* _To do_
Use the article on Beatrice Wood to answer these questions briefly.
(a) On what date did Wood pass away, and at what age?
(b) In what year did she move to Ojai?
(c) Who is the director of the Beatrice Wood Center for the Arts?

* _Source document_
____________

“I owe it all to art books, chocolates, and young men,” artist Beatrice Wood would often tell visitors at her Ojai studio about the secret to her longevity.
It was 20 years ago that Wood, one of Ojai’s most intriguing and beloved residents, passed away on March 12, 1998 at the age of 105 years old.
Her legacy, passion for the arts, and enduring compassion and wit continues on at her studio, appropriately named the Beatrice Wood Center for the Arts.
The center in the Upper Ojai Valley (also known as Happy Valley) celebrates the life and work of Wood, who was and continues to be an important figure in art history.
Her life was so intriguing that it was inspiration for the character Rose DeWitt Bukater in the 1997 movie “Titanic.”
Wood came from an affluent family, but was somewhat of a rebel who had an affinity for art and nonconformity (much like the character Rose).
She eventually became part of the avant-garde Dada art movement in the early 20th century, producing drawings and forming a close relationship with renown painter Marcel Duchamp. It earned her the distinction as the”Mama of Dada.”
Wood would later become passionate about ceramics, studying with many of the masters of the time.
She moved to Ojai in 1948, and was central to the town’s growth as a spiritual center and art community. With the help of Annie Besant, a supporter of progressive movements, the Beatrice Wood Center for the Arts was born.
Today, the center, an activity of the Happy Valley Foundation, is dedicated to creating and sustaining an environment of compassion where all forms of life are nurtured.
Kevin Wallace, the director of the Beatrice Wood Center for the Arts, along with his wife Sheryl, has lovingly preserved the late artist’s legacy. They make visitors feel welcome at the center, as they introduce them to the life and work of “Beato” (Wood’s nickname).
Wood’s studio is a wonderland, filled with all the tools an artist can imagine.
Wood had her own unique technique, specializing in “lusterware,” which involved coating her ceramic creations with luminescent and shimmering glazes that make them look like precious metals.
The studio still has many of the mixtures that Wood used in her work.

____________

* _Source data_

Calculated properties

With r²SCAN, we obtain for Na3Cl2Br (110) (No. 139) (11.4 Å film) an E_vac − E_CBM of 1.3 eV.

____________

* _Result_
(a) March 12, 1998, at the age of 105
(b) 1948
(c) Kevin Wallace